**Description of the task:** Among the lines below, a stretch begins at the one with "Within DFT (PBEsol), Ca2CoO3" and ends at the one with "InAl2P2As (I-4m2) was". Repeat that stretch exactly, ends included.

(Supplied information)

Simulation summary

Within MACE-MPA-0+D3(BJ) (machine-learned potential), the magnesium tantalum oxide MgTa₂O₆ (P4₂/mnm) ([110] axis strained uniaxially by -1.6%) (remark: without LO-TO splitting) is found to have a highest-frequency Γ mode without LO–TO splitting of 894 1/cm.
Within optB88-vdW, Ge₃S₅Se (Cm) (+3% (001) biaxial strain) (remark: without LO-TO splitting) is found to have a highest-frequency Γ mode without LO–TO splitting of 354 1/cm.
Within MACE-MPA-0 (machine-learned potential), the lead magnesium tin selenide Pb₂MgSnSe₄ (P2/m) (at the lattice parameters of Pb₂CdSnSe₄) (remark: without LO-TO splitting) is found to have a highest-frequency Γ mode without LO–TO splitting of 170 1/cm.
Within DFT (PBEsol), Ti2Cr (Cmcm) (-1% biaxial strain in the (001) plane) (remark: without LO-TO splitting) is found to have a highest-frequency Γ mode without LO–TO splitting of 278 1/cm.
Zn₄Mg₂TeSSe₄ (C2/m) (at the lattice parameters of Mg₂Cd₄TeSSe₄) was studied in r2SCAN meta-GGA (remark: without LO-TO splitting), where its highest-frequency Γ mode without LO–TO splitting equals 242 1/cm.
L12 Ni3Ge (Pm-3m) (-3% biaxial strain in the (111) plane) was studied in DFT (PBEsol) (remark: without LO-TO splitting), where its highest-frequency Γ mode without LO–TO splitting equals 343 1/cm.
the cesium calcium lanthanum iodide CsCaLaI₆ (P312) was studied in DFT (PBEsol) (remark: without LO-TO splitting), where its highest-frequency Γ mode without LO–TO splitting equals 186 1/cm.
MgCs₂I₂Cl₂ (I4/mmm) ([100] axis strained uniaxially by -1.5%) was studied in r2SCAN meta-GGA (remark: without LO-TO splitting), where its highest-frequency Γ mode without LO–TO splitting equals 216 1/cm.
Experimentally, Si0.5Ge0.5 (diamond-type random alloy, Fd-3m) has a highest zone-centre phonon of 490 cm⁻¹ (film, 300 K, Raman scattering). Within Tersoff (force field), ordered Si₀.₅Ge₀.₅ (Imm2) (-1.6% (001) biaxial strain) (remark: without LO-TO splitting) is found to have a highest-frequency Γ mode without LO–TO splitting of 523 1/cm.
Pt (R3̄m) was studied in SOGGA (remark: without LO-TO splitting), where its highest-frequency Γ mode without LO–TO splitting equals 172 1/cm.
Within optB88-vdW, ZrHfS₃Te (P3m1) (remark: without LO-TO splitting) is found to have a highest-frequency Γ mode without LO–TO splitting of 324 1/cm.
Experiment gives unstrained ZnS (F-43m) a highest zone-centre phonon of 278 cm⁻¹ (at 16 K, by Raman scattering). Within DFT (PBEsol), 15R-ZnS ([11̄00] axis strained uniaxially by -3%) (remark: without LO-TO splitting) is found to have a highest-frequency Γ mode without LO–TO splitting of 342 1/cm.
MoGeP (P4/nmm) was studied in PET-MAD-S 1.6 (machine-learned potential) (remark: without LO-TO splitting), where its highest-frequency Γ mode without LO–TO splitting equals 332 1/cm.
LaAuMgSb2 (P3m1) was studied in r2SCAN meta-GGA (remark: without LO-TO splitting), where its highest-frequency Γ mode without LO–TO splitting equals 254 1/cm.
Experiment gives AlN (F-43m) a highest zone-centre phonon of 646 cm⁻¹ (film, infrared spectroscopic ellipsometry). AlN (P42/mnm) (at 6 GPa) was studied in DFT (PBEsol) (remark: without LO-TO splitting), where its highest-frequency Γ mode without LO–TO splitting equals 830 1/cm.
4H hexagonal Ag (+1% (0001) biaxial strain) was studied in PET-OMAD-S (machine-learned potential) (remark: without LO-TO splitting), where its highest-frequency Γ mode without LO–TO splitting equals 176 1/cm.
Within r2SCAN meta-GGA, the sodium platinum sulfide Na₂PtS₂ (Cmc2₁) (remark: without LO-TO splitting) is found to have a highest-frequency Γ mode without LO–TO splitting of 356 1/cm.
Within DFT (PBEsol), Ca2CoO3 (P-3m1) (remark: without LO-TO splitting) is found to have a highest-frequency Γ mode without LO–TO splitting of 510 1/cm.
PtHf₂Se₃STe₂ (Cm) (+3% (001) biaxial strain) was studied in rVV10 (remark: without LO-TO splitting), where its highest-frequency Γ mode without LO–TO splitting equals 329 1/cm.
Sn₃Si₄C₃ (R3m) (under biaxial strain of +3% in the (0001) plane, other dimensions fixed) was studied in PET-OMat-S (machine-learned potential) (remark: without LO-TO splitting), where its highest-frequency Γ mode without LO–TO splitting equals 763 1/cm.
In₈NP₇ (P4̄m2) was studied in DFT (PBEsol) (remark: without LO-TO splitting), where its highest-frequency Γ mode without LO–TO splitting equals 449 1/cm.
InAl2P2As (I-4m2) was studied in DFT (PBEsol) (remark: without LO-TO splitting), where its highest-frequency Γ mode without LO–TO splitting equals 419 1/cm.
the Pt-Hg-Zn compound PtHg₂Zn₃ (P4/mmm) was studied in DFT-LDA (remark: doubtful: it relaxed to a cell whose proportions differ from the given one's by over 8%; without LO-TO splitting), where its highest-frequency Γ mode without LO–TO splitting equals 198 1/cm.
the magnesium cadmium zinc sulfide MgCd₂Zn₃S₆ (Pmm2) was studied in PET-OMAD-S+D3(BJ) (machine-learned potential) (remark: without LO-TO splitting), where its highest-frequency Γ mode without LO–TO splitting equals 412 1/cm.
the calcium zinc oxide CaZnO₂ (I4₁/amd) was studied in DFT (PBEsol) (remark: without LO-TO splitting), where its highest-frequency Γ mode without LO–TO splitting equals 511 1/cm.
CsRbBi2S4 (C2) (+2.4% shear strain between [100] and [010]) was studied in r2SCAN meta-GGA (remark: without LO-TO splitting), where its highest-frequency Γ mode without LO–TO splitting equals 305 1/cm.
Within MACE-MPA-0+D3(BJ) (machine-learned potential), AlAsSe₃ (C2/m) (remark: without LO-TO splitting) is found to have a highest-frequency Γ mode without LO–TO splitting of 334 1/cm.
the V-Al compound V₃Al (P4/mmm) (under biaxial strain of -2.4% in the (100) plane, other dimensions fixed) was studied in HSE06 hybrid DFT (remark: without LO-TO splitting), where its highest-frequency Γ mode without LO–TO splitting equals 366 1/cm.
MnIrTe (F-43m) was studied in r2SCAN meta-GGA (remark: without LO-TO splitting), where its highest-frequency Γ mode without LO–TO splitting equals 186 1/cm.
Within PET-OMat-S (machine-learned potential), the gold aluminum sulfide AuAlS₂ (P6₃/mmc) (remark: without LO-TO splitting) is found to have a highest-frequency Γ mode without LO–TO splitting of 483 1/cm.
the sodium platinum oxide Na₂PtO₂ (P3̄m1) was studied in DFT (PBEsol) (remark: without LO-TO splitting), where its highest-frequency Γ mode without LO–TO splitting equals 393 1/cm.
Within PET-OMat-S (machine-learned potential), the Ag-Rh compound Ag₂Rh₅ (I4/mmm) ([001] axis strained uniaxially by +2%) (remark: without LO-TO splitting) is found to have a highest-frequency Γ mode without LO–TO splitting of 216 1/cm.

DFT results

[transition-state theory on RPBE//r2SCAN+rVV10] clean (110) facet of GaAs, etch step HF(g) → F (on 1 Ga) + H (on 1 As) (HF splitting its H-F bond, starting over Ga and As), 1.35 nm² cell (remark: not checked against measurements): log10 of the rate of crossing the barrier in s⁻¹ (from the gas at 1 Torr, per free site, 250 °C) = 2.2, log10 of the rate of crossing the barrier in s⁻¹ (from the gas at 1 Torr, per free site, 600 °C) = 2.5, log10 of the rate constant of crossing the barrier in s⁻¹ (from the adsorbed state, 25 °C) = 8.3, log10 of the rate constant of crossing the barrier in s⁻¹ (from the adsorbed state, 250 °C) = 10.0
[RPBE//rev-vdW-DF2] elementary step Ti(CH₃)I₃(ads) + H(ads) → TiI₃(ads) + CH₄(ads) on the Al-terminated (110) surface of Al₃Ti (remark: this method puts whole depositions too far uphill): reaction energy (each species adsorbed separately) = -0.84 eV
[r2SCAN+rVV10//rev-vdW-DF2] CCHCHC(O)CHC adsorbed on the Mo(110) surface (remark: the same calculation in rev-vdW-DF2 missed its lab check): formation energy (against CH4(g), H2O(g) and H2(g)) = 4.86 eV
[LAK on r2SCAN geometries] amorphous Ga-Zn oxide (Ga:Zn = 1:2), Ga atom (bonded to 4 O; 3.68 Å from the defect) at an O vacancy (charge +2; the missing O was bonded to 4 Zn; nearest metals Zn at 2.1 Å, Zn at 2.4 Å, Zn at 2.5 Å, Zn at 2.9 Å and Ga at 3.0 Å) (remark: such values missed their lab check; a learned potential made the glass; includes a lasting rearrangement of the glass): quadrupole coupling C_Q of ⁷¹Ga = 18.4 MHz
[RPBE//rev-vdW-DF2] CH₃NHCH₂* → CH₃NHCH* + H* on Ru(0001) (remark: not checked against measurements): reaction energy (each species adsorbed separately) = -0.18 eV
[r2SCAN+rVV10] clean (111) surface of copper, (cyclopentadienyl)tris(dimethylamido)hafnium adsorbed on a full inhibitor layer of diethyl sulfide (bound by Et2S → C4H9S* + ½ H2; 2.7 per nm²), less one molecule per cell,, 1.48 nm² cell (remark: not checked against measurements): molecular adsorption energy (negative if bound) = -0.99 eV
[hybrid DFT (HSE06)] ZrO2 (space group Pca21), P on Zr's site (remark: this method missed its lab check): highest stable charge = 1 e, lowest stable charge = -1 e
[ωB97X-D3(BJ)] gaseous AlMe(OMe)2⁺, doublet, cation of: dimethoxo(methyl)aluminium: lowest Hirshfeld spin population on one methoxo ligand = 0.02, highest Hirshfeld spin population on one methoxo ligand = 0.96
[hybrid DFT (HSE06)] HfO2 (space group Pca21), interstitial O, charge +1, spin 1/2, about C1 symmetry, nucleus: O with 1 O at 1.32 Å and 2 Hf at 2.14 to 2.19 Å, part of the defect and with the most spin (remark: this charge is never the stable one; the electron may be partly the host's own; the sign means little, as η is near 1): quadrupole coupling eQVzz/h of ¹⁷O = -12.9 MHz, field-gradient asymmetry η = 0.98
[r2SCAN + Boltzmann transport with a constant mean free path] La₂Ir₇ (space group #166), r2SCAN structure (remark: not checked against measurements): transverse orbital magnetoresistance Δρ/ρ (averaged over three axes, with field times mean free path at 100 T nm) = 5.2 %, transverse orbital magnetoresistance Δρ/ρ (averaged over three axes, with field times mean free path at 1000 T nm) = 98 %, longitudinal orbital magnetoresistance Δρ/ρ (averaged over three axes, with field times mean free path at 100 T nm) = 2.5 %, longitudinal orbital magnetoresistance Δρ/ρ (averaged over three axes, with field times mean free path at 1000 T nm) = 31 %
[LAK on r2SCAN geometries] amorphous oxide of In and Ga in the atomic ratio 2:1, O atom (of a hydroxyl; neighbours Ga at 1.91 Å (which has 5 O), In at 2.32 Å (6 O); H at 0.973 Å; 0.97 Å from the defect) at interstitial H (charge +1; as a hydroxyl; nearest metals Ga at 2.4 Å, In at 2.7 Å, Ga at 2.8 Å, Ga at 3.0 Å and In at 3.2 Å) (remark: such values missed their lab check; a learned potential made the glass): quadrupole coupling C_Q of ¹⁷O = 7.21 MHz, field-gradient asymmetry η = 0.76
[DFT (r2SCAN)] interstitial H near the interface of amorphous ZrO2 on amorphous Al2O3, 0.6 Å into the amorphous Al2O3 from interface 1, bonded to 1 O at charge +1, bonded to 1 Al + 1 Zr at charge -1 (remark: one site in one model; a metastable level in HSE06; the H stays a proton, with its electrons on the stack's own atoms; the same calculation in HSE06 missed its lab check): transition level above valence band of amorphous ZrO2 (+1/0) = 3.83 eV, transition level above valence band of amorphous ZrO2 (0/-1) = 2.21 eV
[r2SCAN+rVV10] AlMe2Cl adsorbed on W(110), with half a layer of O in threefold hollows (2×1), coverage 0.88 per nm², reacted: split into AlCH3Cl (on O) and CH3 (on W), 1 Al-C bond opened (remark: not checked against measurements; counts from the monomer, though the vapour can be largely dimers; other products may be lower): reactive adsorption energy from the gas (negative if exothermic) = -2.40 eV
[HSE06-D3(BJ)//r2SCAN+rVV10] amorphous SiO₂ with 4.1 OH/nm², reaction [C2F3O2]* + Hf(NMe2)4 → NMe2* + [C2F3O2]Hf(NMe2)3 (Hf(NMe2)4 = tetrakis(dimethylamido)hafnium) at a full inhibitor layer of CF3COOH (bound by CF3COOH + OH* → C2O2F3* + H2O; 3.4 per nm²), 1.45 nm² cell (remark: not checked against measurements; a higher saddle may lie on the way; from a constrained structure, not a true saddle; one patch of a glass that a learned potential made; the slab has a lower form): transition-state energy (relative to the separated reactants) = -0.28 eV
[r2SCAN+rVV10] TiN(100) (clean surface), reaction HfCp2Me2 → C12H15Hf* + H* (by C-H scission, with the H going to the surface's N; HfCp2Me2 = bis(cyclopentadienyl)dimethylhafnium), 1.16 nm² cell (remark: this method missed its lab check on barriers): activation barrier (from the adsorbed state) = 0.97 eV, transition-state energy (relative to the separated reactants) = -0.03 eV
[HISS] an O vacancy near the interface of amorphous Al2O3 on amorphous InGaZnO4, 2.0 Å into the amorphous Al2O3 from interface 2, at a site bonded to 2 Al (remark: one site in one model; shallow levels aren't counted; a lower structure may be missing): stable charge across the gap of amorphous InGaZnO4 = 2 e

Simulation summary

Calculations on Ba$_{3}$HfO$_{9}$Ti$_{2}$ [P4/mmm, tetragonal] with SCAN yield an electron effective mass of 0.69 electron masses. Calculations on Hf$_{3}$O$_{8}$Zr [I$\bar{4}$2m, tetragonal] (-3% [001] uniaxial strain) with PW91 yield an electron effective mass of 0.75 electron masses. With DFT (LDA), we obtain for Na2O [Pnma] (+3% uniaxial strain along [100], other dimensions held) an electron effective mass of 0.27 electron masses. Calculations on Pb3In2O6 [I4/mmm] with AM05 (remark: doubtful) yield an electron effective mass of 0.62 electron masses. Calculations on MgO$_{6}$Sn$_{5}$ [Pm, monoclinic] with DFT-PBE yield an electron effective mass of 0.46 electron masses. With DFT-PBE, we obtain for Sr2HfTiO6 [Fm-3m] (+2.4% biaxial strain in the (001) plane, other dimensions held) an electron effective mass of 0.71 electron masses. With DFT-PBEsol, we obtain for a 2D sheet of SSeW (biaxial in-plane strain ε = -1%) an electron effective mass of 0.60 electron masses. Calculations on InS [C2/m, monoclinic] (using the InSe cell parameters) with WC yield an electron effective mass of 0.29 electron masses. Experimentally, unstrained InS (orthorhombic, Pnnm) has an electron mass of 0.4 m_e. Calculations on O$_{2}$Ti(B) [C2/m, monoclinic] ((001) in-plane biaxial strain of +1.5%) with GFN1-xTB (tight binding) (remark: doubtful) yield an electron effective mass of 2.65 electron masses. In experiments on unstrained TiO2 (anatase, I41/amd), the electron mass is 1 m_e (single crystal). Calculations on GeN$_{8}$Si$_{5}$ [Pm, monoclinic] (under biaxial strain of -4.5% in the (001) plane, other dimensions fixed) with GFN1-xTB (tight binding) yield an electron effective mass of 0.75 electron masses. With DFT (LDA), we obtain for Mo$_{2}$S$_{3}$Se [C2/m, monoclinic] ((100) in-plane biaxial strain of +1.6%) (remark: doubtful) an electron effective mass of 0.65 electron masses. Calculations on antifluorite Rb$_{2}$Se [Fm$\bar{3}$m, cubic] with DFT-PBEsol yield an electron effective mass of 0.31 electron masses. With DFT-PBE, we obtain for HfO$_{6}$TiZr [P3m1, trigonal] an electron effective mass of 2.02 electron masses. Calculations on NaO$_{3}$P [R3m, rhombohedral] with DFT-r2SCAN yield an electron effective mass of 0.58 electron masses. With rev-vdW-DF2, we obtain for Ge$_{3}$Se$_{3}$SnTe [Pm, monoclinic] (remark: doubtful) an electron effective mass of 0.38 electron masses. Calculations on K2CuBiBr6 [Fm-3m] (at 2 GPa) with RPBE yield an electron effective mass of 0.29 electron masses. With MS2, we obtain for a 2D sheet of CaH$_{2}$O$_{2}$ (using the CdH$_{2}$O$_{2}$ cell parameters) an electron effective mass of 0.77 electron masses. Calculations on GaInS$_{2}$ [I222, orthorhombic] with DFT-PBE (remark: doubtful: the gap is so narrow that the bands may be inverted) yield an electron effective mass of 0.41 electron masses. Calculations on AlAs$_{2}$Ga [P3m1, trigonal] ((0001) in-plane biaxial strain of -0.75%) with DFT-PBEsol yield an electron effective mass of 0.07 electron masses. Calculations on InPS$_{4}$ [I$\bar{4}$, tetragonal] (at 1 gigapascals) with PBEsol+D3(BJ) yield an electron effective mass of 0.39 electron masses. Calculations on InGa2AlO6 [Cm] (+1% uniaxial strain along [010]) with DFT (LDA) yield an electron effective mass of 0.25 electron masses. Calculations on a sheet of As4Se3S3 (-1% uniaxial strain along a shortest lattice vector) with DFT-PBE yield an electron effective mass of 1.04 electron masses. With PW91, we obtain for AuBaFTe [P4/nmm, tetragonal] an electron effective mass of 0.35 electron masses. Calculations on Mo$_{3}$S$_{8}$W [Imm2, orthorhombic] (+1% [100] uniaxial strain) with PBE+D3(BJ) (remark: doubtful) yield an electron effective mass of 0.59 electron masses. With DFT-PBEsol, we obtain for MoN$_{8}$WZn$_{6}$ [Pm, monoclinic] ((010) in-plane biaxial strain of +1%) (remark: doubtful) an electron effective mass of 1.53 electron masses. Calculations on CuO$_{4}$ScSi [I2$_{1}$2$_{1}$2$_{1}$, orthorhombic] (at 3 gigapascals) with DFT-PBEsol (remark: doubtful: it relaxed to a cell whose proportions differ from the given one's by over 8%) yield an electron effective mass of 0.56 electron masses. Calculations on Ba$_{3}$P$_{2}$SZn [P4/mmm, tetragonal] with DFT-r2SCAN yield an electron effective mass of 0.44 electron masses. Calculations on InN$_{5}$Sc$_{4}$ [C2/m, monoclinic] with WC yield an electron effective mass of 0.40 electron masses. Calculations on MoSe$_{4}$Te$_{4}$W$_{3}$ [Cm, monoclinic] with DFT (LDA) (remark: doubtful) yield an electron effective mass of 0.46 electron masses. With DFT-PBE, we obtain for BiSbO4 [Cmmm] an electron effective mass of 0.37 electron masses. Calculations on Ca2ZnN2 [I4/mmm] with GLLB-SC (remark: doubtful) yield an electron effective mass of 1.31 electron masses. With DFT-PBEsol, we obtain for K2NiF4-type Rb2ZnF4 [I4/mmm] an electron effective mass of 0.48 electron masses.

(End Supplied information)

**Output:**
Within DFT (PBEsol), Ca2CoO3 (P-3m1) (remark: without LO-TO splitting) is found to have a highest-frequency Γ mode without LO–TO splitting of 510 1/cm.
PtHf₂Se₃STe₂ (Cm) (+3% (001) biaxial strain) was studied in rVV10 (remark: without LO-TO splitting), where its highest-frequency Γ mode without LO–TO splitting equals 329 1/cm.
Sn₃Si₄C₃ (R3m) (under biaxial strain of +3% in the (0001) plane, other dimensions fixed) was studied in PET-OMat-S (machine-learned potential) (remark: without LO-TO splitting), where its highest-frequency Γ mode without LO–TO splitting equals 763 1/cm.
In₈NP₇ (P4̄m2) was studied in DFT (PBEsol) (remark: without LO-TO splitting), where its highest-frequency Γ mode without LO–TO splitting equals 449 1/cm.
InAl2P2As (I-4m2) was studied in DFT (PBEsol) (remark: without LO-TO splitting), where its highest-frequency Γ mode without LO–TO splitting equals 419 1/cm.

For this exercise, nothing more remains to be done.